By truncating the basic education at the JHS level, Dr Prince Armah argued the country was indirectly saying that school pupils, mostly at age 12-14 were ready for the world of work which should not have been the case.
“ILO laws and International labour and UN Conventions on Child Rights do not permit that people at the age of 15 be allowed to work. So when you finish BECE and you are given certificate, the idea was that it becomes entry point for Senior High School or a termination point for the world of work. Who will employ anybody at the age of 15?” he asked.
Dr Prince Armah was giving his broad assessment of the government’s policy intention on education as captured not only in the budget but in the president’s state of the nation address.
The Finance Minister reiterated the government’s intention to implement the free Senior High School which has been the biggest campaign promise of the NPP since 2008.
Prior to that, the president in his state of the nation address announced plans by government to redefine the use of the BECE and to reduce the number of subjects taught at the basic education level.
Rather than certifying students after basic education, the president said the BECE will only be a competitive vehicle through which the students will select which secondary schools they will attend. The BECE will no longer be the termination point for basic education, the president suggested.
Speaking to Myjoyonline.com, Dr Armah, who has been a firm advocate for the scrapping of the BECE could not hide his joy when he heard about the policy description by government.
He had since 2014 to 2016 championed this cause and had several discussions with key stakeholders in the educational sector including representatives from the NPP and NDC.
“It is very welcoming to hear government indicate its policy intention to remove the BECE because once you expand basic education to include Senior High School you will have only two strata for education, Basic education and tertiary.

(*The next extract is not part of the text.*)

Neural-network predictions for real and hypothetical materials.

* Ba$_2$AgInTe$_5$ (barium silver indium telluride) (Cmc2$_1$), antisite In on the Ba sublattice: ML-r2SCAN with HSE06 band edges (remark: further charges may be stable) (0/+) defect level above the top of the valence band 0.4 eV
* amorphous Si20Ge14Te66: an ML model of a learned potential ρ 4.6 g/cm^3
* interface of β-(Al$_x$Sc$_{1-x}$)$_2$O$_3$ (x = 0.625) with β-(Al$_x$In$_{1-x}$)$_2$O$_3$ (x = 0.75), (001) orientation, at the in-plane lattice constant of β-Al$_{1.25}$In$_{0.25}$Ga$_{0.5}$O$_3$: an ML model of a dielectric-dependent hybrid + SOC (remark: this method failed a lab check) CBO (β-Al$_{1.5}$In$_{0.5}$O$_3$ − β-Al$_{1.25}$Sc$_{0.75}$O$_3$) -0.8 eV
* FeIrBe$_2$ intermetallic (Fm$\bar{3}$m), (331) facet: ML-DFT (r2SCAN) surface energy 2.5 J m⁻²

Even though he was happy with the commitment by government to implement the Free SHS policy, he would rather the government targeted beneficiary students rather than a wholesale implementation of the policy to all students at the SHS level.

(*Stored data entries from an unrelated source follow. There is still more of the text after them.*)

Task: estimate the ML model of a learned potential result for a-Si0.9Mg0.1O1.031N0.58.
Answer: mass per unit volume 2.6 g/cm^3

Task: estimate the ML-r²SCAN+rVV10 result for a-Sr16Te84 (remark: a learned potential made the glass).
Answer: modulus of elasticity in tension 22 GPa

Q: What does ML-r²SCAN+rVV10 give for Si₀.₇₇La₀.₂₃Ox glass (remark: a learned potential made the glass)?
A: The density (d) is 3.3 g/cm^3.

Q: What does ML-RPBE give for an orthorhombic BaGa2Te2S2(011) slab [#66]?
A: The RPBE ΔE_ads(*N) is 1.6 eV.

Q: What does ML-r2SCAN give for triclinic La4MgZnPt2 [#1]?
A: The plasma energy is 2.0 eV.

Task: estimate the ML-r²SCAN+rVV10 result for hexagonal BaSr2GeI2 [#178].
Answer: hole effective mass mp* 1.8 m_e

Task: estimate the ML-r²SCAN+rVV10 result for cubic K2SnCl6 (100) on a cubic YSe (100) substrate (remark: this method failed a lab check).
Answer: ideal work of separation 0.8 J m-2

Task: estimate the ML-r²SCAN+rVV10 with HSE06 band edges result for triclinic Bi4O7 (010) grown on cubic BaZrO3 (100).
Answer: valence band offset of Bi4O7 with respect to BaZrO3 0.4 eV

Q: What does ML-r²SCAN+rVV10 give for a monoclinic Ba2Cu2Se2S(100) slab [#12]?
A: The surface energy is 0.6 J m-2.

Task: estimate the ML-r²SCAN+rVV10, quasi-harmonic to first order result for monoclinic GeSeNH [#12].
Answer: r2SCAN-calculated average linear thermal expansivity at T = 300 K 16 ×10⁻⁶ K⁻¹

Task: estimate the ML-r²SCAN with HSE06 band edges result for ZnO (000-1) with a CuAl overlayer (remark: this method failed a lab check).
Answer: φBn -0.1 eV

Task: estimate the ML-BEEF-vdW, on RPBE's structures result for a cubic Au2HfSb(100) slab [#225].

He said the government has budgeted an amount of Ȼ400,000 million for the implementation of the free SHS, 218 million of which will be taken from the Annual budget funding and Ȼ188 million from other government funding sources.
Whilst he applauded government for increasing the entire budget for education from some 6 billion cedis in 2016 to 8 billion cedis in 2017, he regretted that most of the amount is going to salaries and not into capital expenditure.
He also regretted government’s decision to continue the implementation of the teacher trainee allowance which he reiterated was counter-productive.
He however applauded government’s decision to reduce the number of subjects at the basic level for the pupils.
He argued that going for depth (few subjects, thorough interrogation of the subjects) of the curriculum rather than breadth (many subjects, shallow discussion of the subjects) was a good move by the government.
He did not understand why the pupils at a young age will be bombarded with many subjects.
On a whole, Dr Armah is largely hopeful the 2017 budget statement will address the many challenges in Education.